Project Success Criteria:
- 1. An ability to mix and adjust levels of 6-8 Channels of Audio
- 2. An ability to change individual equalizer settings for each channel.
- 3. An ability to display settings/ channel information on an LCD Display.
- 4. An ability to save and load scene settings (moving faders)
- 5. An ability to display the amplitude of an audio output signal.
Of the above project success criteria, currently 2,3, and 4 are completed with the help of the Hammer ARM920T Chip.
More information and pictures will be added to this later but for now a link to the Purdue University Senior Design Project Page for this project can be found below.
The Hammer is not capable of processing audio at rates necessary for this project with all of the floating point calculations involved.
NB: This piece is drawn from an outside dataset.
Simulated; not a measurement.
{"formula": "MgWO4", "space_group": "P2/c", "property": "point defect", "of": {"defect": "O vacancy", "site": ["O", "4g", 0.284, 0.3926, 0.0633]}, "method": {"name": "r²SCAN supercell at one k-point, searched from several starting structures in PBEsol, corrected for its size, and set against HSE06's band edges", "program": "VASP 6.6.1, with our DFT code for the band edges and the permittivity, and pydefect 0.10.1 for the correction", "known_error": "Seven anion vacancies' levels were 0.6 eV from measured ones on average; formation energies were 0.5 eV off for Schottky and Frenkel pairs, nearly all in halides, and a like calculation of neutral oxygen vacancies was 0.8 eV off."}, "notes": ["In such a compound of W, HSE06's gap may be too wide as well as too narrow, and the levels' depths err with it. The edges' error also passes into the formation energies of charged states, and of those with a shallow or localised carrier.", "The remaining notes are on the crystal's structure and ground state.", "In a wide-gap oxide of Ti, V, Nb, Ta, Mo or W, the gap in r²SCAN is typically 0 to 15% below the measured edge of absorption, by our tests."], "caution": "Some of these results are doubtful; see the notes after them.", "structure": {"cell": {"a": 4.685, "b": 5.687, "c": 4.923, "beta": 90.5}, "sites": [["Mg", "2e", 0, 0.1713, 0.25], ["W", "2f", 0.5, 0.6827, 0.25], ["O", "4g", 0.243, 0.1229, 0.5995], ["O", "4g", 0.284, 0.3926, 0.0633]], "relaxed_in": "r²SCAN", "starting_structure": "a measured one from the Crystallography Open Database"}, "values": {"host_band_gap_eV": 4.85, "stable_charges": [2, 1, 0], "further_charges_may_be_stable": true, "transition_levels": [{"charges": "+2/+1", "above_valence_band_eV": 3.12, "below_conduction_band_eV": 1.73}, {"charges": "+1/0", "above_valence_band_eV": 3.59, "below_conduction_band_eV": 1.25}], "formation_energy_with_fermi_level_at_valence_band_top_eV": {"+2": -4.5, "+1": -1.38, "0": 2.22}, "formation_energy_with_fermi_level_in_mid_gap_eV": 0.35, "growth_for_these_energies": {"favours_the_defect": "most", "chemical_potentials_from_elements_at_0_K_eV": {"O": -3.33}, "in_equilibrium_with": ["elemental W", "solid MgO from the Materials Project"]}, "opposite_growth": {"chemical_potentials_from_elements_at_0_K_eV": {"O": -1.1}, "in_equilibrium_with": ["O₂ gas at 1000 K and 1 bar"], "adds_to_formation_energy_eV": 2.23}, "unpaired_electrons": {"+2": 0, "+1": 1, "0": 0}, "capture_of_a_carrier": {"charge_before": 1, "captures": "hole", "zero_phonon_line_eV": 3.12, "relaxation_energy_eV": 1.2, "mean_phonon_energy_meV": 57, "huang_rhys_factor": 21.0, "classical_barrier_to_nonradiative_capture_eV": 0.77, "emission_peak_if_radiative_eV": 1.92, "emission_width_at_300_K_eV": 0.69}}, "ground_state": {"method": "r²SCAN", "program": "our DFT code", "energy_above_hull_meV_per_atom": 0, "magnetic_order": "none"}, "notes_on_the_results": {"notes": ["Charges from +2 to 0 were calculated, in a supercell of 96 atoms whose images lie 11.0 Å apart. There, at one mean-value k-point, away from Γ, VASP relaxed seven defect structures with PBEsol, and then, with r²SCAN, the best at each charge that the defect held. A relaxation stops, often at its first step in the second functional, once it is predicted to gain under 4 meV more in the first or 8 meV in the second, and that gain is counted. One that runs out of steps may have up to 50 meV left. The size correction (after Kumagai and Oba) uses a static permittivity of 10.9 to 18.2 by axis. Of two sites it is on the one that is lowest at a charge of +2, by 0.09 eV in PBEsol. Its other charges were started only there, and on another site its levels may differ.", "Aligned by the mean electrostatic potential, HSE06's valence-band top lies 0.75 eV below r²SCAN's, and its conduction-band bottom 0.42 eV above r²SCAN's, whose gap is 3.67 eV with the supercell's settings. These values leave out spin–orbit coupling, which narrows the ground state's gap by 0.02 eV. Unless it is said below, a deep level stays put while those edges move, so its depth changes by that edge's shift.", "At a charge of +2, its 2 nearest W (at first 1.90 to 2.14 Å away) move about 0.25 Å outwards, and its nearest Mg (at first 2.05 Å away) moves about 0.3 Å outwards. At a charge of +1, with one unpaired electron and 69% of the atoms' spin on one W, its 2 nearest W (at first 1.90 to 2.14 Å away) move about 0.15 Å outwards, and its nearest Mg (at first 2.05 Å away) moves about 0.25 Å outwards. At a charge of 0, its 2 nearest W (at first 1.90 to 2.14 Å away) move by under 0.05 Å on average, and its nearest Mg (at first 2.05 Å away) moves about 0.1 Å outwards.", "At a charge of +1 the defect can capture a hole from the valence-band top, which frees 3.12 eV. The atoms then move, by 3.5 amu^½ Å in mass-weighted distance, and give 1.20 eV to phonons, so the emission peaks at 1.92 eV. Of that relaxation, 0.31 eV is the correction for the cell's size, mostly for the ions' polarisation beyond it. The motion and its forces are only those within the cell. By the forces that set off that motion, the phonons' mean energy is 57 meV, and so the Huang–Rhys factor is 21. That makes the band 0.62 eV wide at half its height in the cold, and 0.69 eV at 300 K. The two states' parabolas cross 0.77 eV up, which is the classical barrier to capture without light. Any error in HSE06's gap passes into these energies. Stiff modes rule the phonons' mean energy, so the Huang–Rhys factor is a lower bound. The hole is taken from its band's edge, though by this method it first traps itself in this crystal, by 0.71 eV, which would lower the zero-phonon line by as much. In our tests in GaN, this method's emission peaks were 0.15 to 0.9 eV too low.", "No run was made at a negative charge, since the search stops where PBEsol shows no level of the defect's own for more electrons, so such a state isn't ruled out.", "O₂ is taken as no richer than at 1000 K and 1 bar, and all else is at 0 K. With the Fermi level less than 2.25 eV above the valence-band top its energy is below zero, so it would form until it had pushed the Fermi level back.", "The remaining notes are on the crystal's structure and ground state.", "Only estimates put some other structures of this formula higher, so one may still be lower. They rest partly on a stored DFT result in our DFT code's r²SCAN, and partly on a structure that a learned potential relaxed, and DFT didn't."]}, "run_times": {"this_property": ["Our DFT code, r²SCAN single point (12 atoms, 72 k-points): 5 s on 4 vCPUs (AMD EPYC).", "Our DFT code, HSE06 single point with band energies (12 atoms, 48 k-points, bands at 4 k-points): 36 s on 16 vCPUs (AMD EPYC).", "Our DFT code, r²SCAN single point with band energies (12 atoms, 160 k-points, bands at 4 k-points): 8 s on 4 vCPUs (AMD EPYC).", "Our DFT code, r²SCAN DFPT Γ-point phonons, permittivity and Born charges with their ground state (12 atoms, 72 k-points, further k-points of its own for the field's response): 18 s on 16 vCPUs (AMD EPYC).", "pydefect, finite-size charge corrections, 9 runs: 2 s each on 4 vCPUs (Intel Xeon), summing to 18 s.", "Its runs, timed or not, include those on the perfect crystal, and any on an element, but not those behind its hull of competing phases."]}}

As a result several processors were used
1 - ADSP-21262 SHARC DSP 10 - AVR ATMEGA32A
The ATMEGA32A were used as peripheral processors that kept track of motorized faders as well as Rotary Pulse Generators (RPGS) and LED Bar graphs. These processors were all placed on an i2c bus and monitored and updated several times / second by the Hammer S3C2410A ARM920T Processor.
The information acquired by the Hammer from the various peripherals as well as the user interface are then sent to a SHARC ADSP-21262 over an SPI bus. This information is processed and audio levels are adjusted accordingly. (Currently the audio portion of the project is incomplete as too much crosstalk is occurring on the A/D Data line).
This is a picture of the hammer running on the main board.
This is an inside view of the DrinkMixer (Audio Mixer Board). It's getting to be quite a lot of wires. This is mainly due to our PCB restriction of a maximum of 60 square inches per PCB.
Throughout the development cycle of this project many resources were utilized from this site as well as improved upon and/or updated.